View-obstruction problems. II

Abstract:

Let ${S^n}$ denote the region $0 < {x_i} < \infty (i = 1,2, \ldots ,n)$ of $n$-dimensional Euclidean space ${E^n}$. Suppose $C$ is a closed convex body in ${E^n}$ which contains the origin as an interior point.
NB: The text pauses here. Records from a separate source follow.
Relaxed structures: Fd-3m HfMo2(110) on P-3m1 Ag2F(01-11)

3 cells of HfMo2(110) on 6 of Ag2F(01-11), with [1-1-2] along [2-1-10]; the film is strained by −3.5% and −4.0% in the plane and +3.6% along its normal. The learned potential PET-MAD placed the film on the substrate, for up to three pairs of terminations. DFT then relaxed up to 6 Å on each side of the interface, with the rest of the substrate held and the rest of the film rigid, and the same atoms of each slab alone.

The interface (60 Ag, 30 F, 30 Hf and 60 Mo atoms), relaxed in r2SCAN+rVV10:
180
Lattice="8.9094 0 0 0 12.5322 0 0 0 38.4" pbc="T T F"
F 0.004 4.149 7.092
F 2.974 4.149 7.092
F 5.944 4.149 7.092
F 1.489 10.415 7.092
F 4.459 10.415 7.092
F 7.429 10.415 7.092
Ag 1.485 6.084 7.24
Ag 4.455 6.084 7.24
Ag 7.425 6.084 7.24
Ag 0 12.35 7.24
Ag 2.97 12.35 7.24
Ag 5.94 12.35 7.24
Ag 1.479 2.232 7.316
Ag 4.449 2.232 7.316
Ag 7.418 2.232 7.316
Ag 2.964 8.498 7.316
Ag 5.934 8.498 7.316
Ag 8.903 8.498 7.316
F 1.49 3.204 9.64
F 4.46 3.204 9.64
F 7.429 3.204 9.64
Ag 0 5.103 9.553
Ag 2.97 5.103 9.553
Ag 5.94 5.103 9.553
F 0.005 9.47 9.64
F 2.975 9.47 9.64
F 5.944 9.47 9.64
Ag 1.485 11.369 9.553
Ag 4.455 11.369 9.553
Ag 7.425 11.369 9.553
Ag 2.964 1.238 9.674
Ag 5.934 1.238 9.674
Ag 8.903 1.238 9.674
Ag 1.479 7.504 9.674
Ag 4.449 7.504 9.674
Ag 7.419 7.504 9.674
Ag 1.485 4.062 11.901
Ag 4.455 4.062 11.901
Ag 7.424 4.062 11.901
Ag 0 10.328 11.901
Ag 2.97 10.328 11.901
Ag 5.94 10.328 11.901
Ag 1.485 0.161 12.026
Ag 4.455 0.161 12.026
Ag 7.424 0.161 12.026
F 0 2.111 11.964
F 2.97 2.111 11.964
F 5.94 2.111 11.964
Ag 0 6.427 12.026
Ag 2.97 6.427 12.026
Ag 5.94 6.427 12.026
F 1.485 8.377 11.964
F 4.455 8.377 11.964
F 7.424 8.377 11.964
Ag 1.474 9.546 14.124
Ag 0.075 3.11 14.207
Ag 2.962 3.078 14.216
F 3.005 7.374 14.237
F 7.12 0.831 14.274
Ag 5.844 3.049 14.304
Ag 1.539 5.391 14.334
Ag 4.504 5.446 14.345
Ag 7.473 9.162 14.304
Ag 8.783 11.679 14.348
Ag 3.083 11.775 14.313
F 1.409 1.158 14.367
Ag 4.428 9.192 14.354
Ag 7.376 5.31 14.476
F 8.853 7.162 14.453
F 5.96 7.266 14.569
Ag 5.866 11.426 14.617
F 4.354 1.169 14.82
Ag 7.551 2.026 16.139
Ag 1.547 7.724 16.078
Ag 3.148 4.624 16.576
Ag 8.835 10.034 16.642
Ag 2.848 10.118 16.551
Ag 1.408 12.419 16.601
Ag 6.002 9.316 16.727
Ag 3.212 1.838 16.76
F 7.565 5.076 17.132
F 1.002 5.629 17.217
Ag 5.501 3.434 17.343
Ag 0.664 3.144 17.484
F 5.536 6.319 17.537
F 8.111 0.248 17.643
Ag 8.263 7.504 17.595
Ag 3.584 7.805 17.716
F 5.915 0.968 17.78
F 4.469 11.599 17.845
Hf 7.459 4.864 19.121
Mo 4.444 5.372 19.122
Mo 1.655 1.151 19.211
Hf 7.459 1.601 19.158
Mo 3.064 3.283 19.157
Hf 1.58 5.849 19.159
Mo 5.983 7.571 19.189
Hf 1.494 9.046 19.201
Mo 7.47 9.64 19.205
Mo 0.079 11.554 19.158
Hf 4.491 0.662 19.252
Hf 4.546 10.106 19.279
Mo 0.792 3.273 20.462
Mo 5.28 3.307 20.473
Mo 3.78 7.444 20.544
Mo 8.212 7.455 20.499
Mo 2.249 11.618 20.547
Mo 6.747 11.635 20.631
Hf 0.065 0.666 21.898
Mo 5.99 1.208 21.906
Hf 3.016 1.733 21.907
Mo 7.485 3.276 21.869
Hf 3.03 4.828 21.889
Mo 0.057 5.351 21.876
Hf 5.991 5.896 21.877
Mo 1.534 7.438 21.888
Hf 6.006 9.014 21.938
Mo 3.02 9.535 21.909
Hf 0.06 10.053 21.926
Mo 4.499 11.643 21.941
Mo 0.787 3.276 23.3
Mo 5.271 3.279 23.304
Mo 3.763 7.445 23.317
Mo 8.239 7.438 23.309
Mo 2.295 11.634 23.318
Mo 6.737 11.64 23.335
Hf 4.512 0.666 24.687
Mo 1.544 1.187 24.686
Hf 7.486 1.706 24.687
Mo 3.031 3.275 24.686
Hf 7.481 4.844 24.687
Mo 4.514 5.364 24.686
Hf 1.546 5.884 24.687
Mo 6 7.452 24.686
Hf 1.542 9.021 24.687
Mo 7.484 9.542 24.686
Hf 4.516 10.061 24.687
Mo 0.061 11.63 24.686
Mo 0.803 3.275 26.067
Mo 5.257 3.277 26.068
Mo 3.773 7.452 26.067
Mo 8.227 7.454 26.068
Mo 2.288 11.631 26.068
Mo 6.743 11.63 26.067
Hf 0.06 0.668 27.436
Mo 6.002 1.187 27.414
Hf 3.031 1.71 27.439
Mo 7.486 3.275 27.415
Hf 3.03 4.845 27.436
Mo 0.062 5.364 27.414
Hf 6.001 5.887 27.439
Mo 1.546 7.453 27.415
Hf 6 9.023 27.436
Mo 3.032 9.541 27.414
Hf 0.061 10.064 27.439
Mo 4.516 11.63 27.415
Mo 0.796 3.287 28.785
Mo 5.27 3.267 28.784
Mo 8.24 7.444 28.784
Mo 3.766 7.464 28.785
Mo 2.3 11.621 28.784
Mo 6.736 11.642 28.785
Hf 4.526 0.663 30.125
Hf 7.482 1.719 30.123
Hf 7.496 4.841 30.125
Hf 1.543 5.896 30.123
Hf 1.557 9.018 30.125
Hf 4.513 10.074 30.123
Mo 1.55 1.184 30.198
Mo 3.032 3.275 30.203
Mo 4.519 5.361 30.198
Mo 6.002 7.453 30.203
Mo 7.489 9.539 30.198
Mo 0.062 11.63 30.203
Mo 5.341 3.221 31.369
Mo 0.737 3.332 31.367
Mo 8.31 7.399 31.369
Mo 3.707 7.509 31.367
Mo 2.371 11.576 31.369
Mo 6.677 11.686 31.367

The strained slab of Fd-3m HfMo2(110) alone (30 Hf and 60 Mo atoms), relaxed in r2SCAN+rVV10:
90
Lattice="8.9094 0 0 0 12.5322 0 0 0 25.6" pbc="T T F"
Mo 1.554 1.206 6.65
Mo 7.474 9.552 6.641
Mo 3.043 3.277 6.72
Mo 4.496 5.376 6.653
Mo 6.017 7.471 6.729
Mo 0.071 11.626 6.734
Hf 4.473 0.691 6.796
Hf 7.532 1.676 6.799
Hf 7.431 4.87 6.8
Hf 1.583 5.85 6.796
Hf 1.497 9.042 6.798
Hf 4.554 10.034 6.796
Mo 0.793 3.282 7.987
Mo 5.264 3.269 7.984
Mo 8.235 7.445 7.986
Mo 3.766 7.456 7.982
Mo 2.291 11.625 7.981
Mo 6.735 11.635 7.987
Hf 0.077 0.656 9.39
Mo 5.997 1.183 9.415
Hf 3.01 1.717 9.387
Mo 7.479 3.273 9.407
Hf 3.044 4.832 9.389
Mo 0.056 5.36 9.416
Hf 5.978 5.894 9.389
Mo 1.541 7.449 9.404
Hf 6.015 9.011 9.389
Mo 3.026 9.538 9.413
Hf 0.04 10.07 9.388
Mo 4.51 11.629 9.403
Mo 0.795 3.274 10.815
Mo 5.26 3.273 10.816
Mo 3.765 7.451 10.814
Mo 8.229 7.45 10.816
Mo 2.29 11.628 10.815
Mo 6.735 11.629 10.815
Hf 4.509 0.665 12.188
Mo 1.542 1.185 12.186
Hf 7.484 1.705 12.188
Mo 3.028 3.273 12.187
Hf 7.479 4.842 12.188
Mo 4.512 5.363 12.186
Hf 1.544 5.882 12.188
Mo 5.998 7.45 12.187
Hf 1.54 9.02 12.188
Mo 7.482 9.54 12.186
Hf 4.514 10.059 12.188
Mo 0.058 11.628 12.187
Mo 0.801 3.273 13.568
Mo 5.255 3.275 13.569
Mo 3.771 7.451 13.568
Mo 8.225 7.452 13.569
Mo 2.285 11.63 13.569
Mo 6.741 11.628 13.568
Hf 0.058 0.666 14.937
Mo 5.999 1.185 14.915
Hf 3.029 1.708 14.939
Mo 7.484 3.274 14.915
Hf 3.028 4.844 14.937
Mo 0.06 5.362 14.915
Hf 5.998 5.885 14.939
Mo 1.544 7.451 14.915
Hf 5.998 9.021 14.937
Mo 3.029 9.54 14.915
Hf 0.059 10.063 14.939
Mo 4.514 11.629 14.915
Mo 0.794 3.285 16.286
Mo 5.268 3.265 16.285
Mo 8.237 7.442 16.285
Mo 3.764 7.463 16.286
Mo 2.298 11.62 16.285
Mo 6.734 11.64 16.286
Hf 4.524 0.662 17.625
Hf 7.48 1.717 17.624
Hf 7.494 4.839 17.625
Hf 1.54 5.895 17.624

Define $\alpha C$ for each real number $\alpha \geqslant 0$ to be the magnification of $C$ by the factor $\alpha$ and define $C + ({m_1}, \ldots ,{m_n})$ for each point $({m_1}, \ldots ,{m_n})$ in ${E^n}$ to be the translation of $C$ by the vector $({m_1}, \ldots ,{m_n})$. Define the point set $\Delta (C,\alpha )$ by $\Delta (C,\alpha ) = \{ \alpha C + ({m_1} + \frac {1} {2}, \ldots ,{m_n} + \frac {1} {2}):{m_1}, \ldots ,{m_n}$ nonnegative integers}. The view-obstruction problem for $C$ is the problem of finding the constant $K(C)$ defined to be the lower bound of those $\alpha$ such that any half-line $L$ given by ${x_i} = {a_i}t(i = 1,2, \ldots ,n)$, where the ${a_i}(1 \leqslant i \leqslant n)$ are positive real numbers, and the parameter $t$ runs through $[0,\infty )$, intersects $\Delta (C,\alpha )$. The paper considers the case where $C$ is the $n$-dimensional cube with side 1, and in this case the constant $K(C)$ is known for $n \leqslant 3$. The paper gives a new proof for the case $n = 3$. Unlike earlier proofs, this one could be extended to study the cases with $n \geqslant 4$.